• Your goal:
Write out all the data below exactly.

[Stored data]
Monoclinic Sc2Zr2Fe2Si3Ge from first principles

Sc2Zr2Fe2Si3Ge was built from ScZrFeGe2 (C2/m) by replacing 75% of the Ge by Si in an ordered pattern.

How was it computed?
We optimised the atoms and lattice with plane-wave r2SCAN in our DFT code, keeping the symmetry. For comparison we relaxed it with the hybrid HSE06 (our DFT code) and PBEsol (our DFT code).

Computing times, on virtual CPUs of a shared AMD EPYC server
Method | k-points | One run
r2SCAN (our DFT code) | 10×10×4 | 3.2 min on 1 CPU
r2SCAN (VASP) | 10×10×4 | not given
PBEsol (our DFT code) | 10×10×4 | 1.9 min on 1 CPU
MS0 (VASP) | 10×10×4 | not given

• Exercise response:
Monoclinic Sc2Zr2Fe2Si3Ge from first principles

Sc2Zr2Fe2Si3Ge was built from ScZrFeGe2 (C2/m) by replacing 75% of the Ge by Si in an ordered pattern.

How was it computed?
We optimised the atoms and lattice with plane-wave r2SCAN in our DFT code, keeping the symmetry. For comparison we relaxed it with the hybrid HSE06 (our DFT code) and PBEsol (our DFT code).

Computing times, on virtual CPUs of a shared AMD EPYC server
Method | k-points | One run
r2SCAN (our DFT code) | 10×10×4 | 3.2 min on 1 CPU
r2SCAN (VASP) | 10×10×4 | not given
PBEsol (our DFT code) | 10×10×4 | 1.9 min on 1 CPU
MS0 (VASP) | 10×10×4 | not given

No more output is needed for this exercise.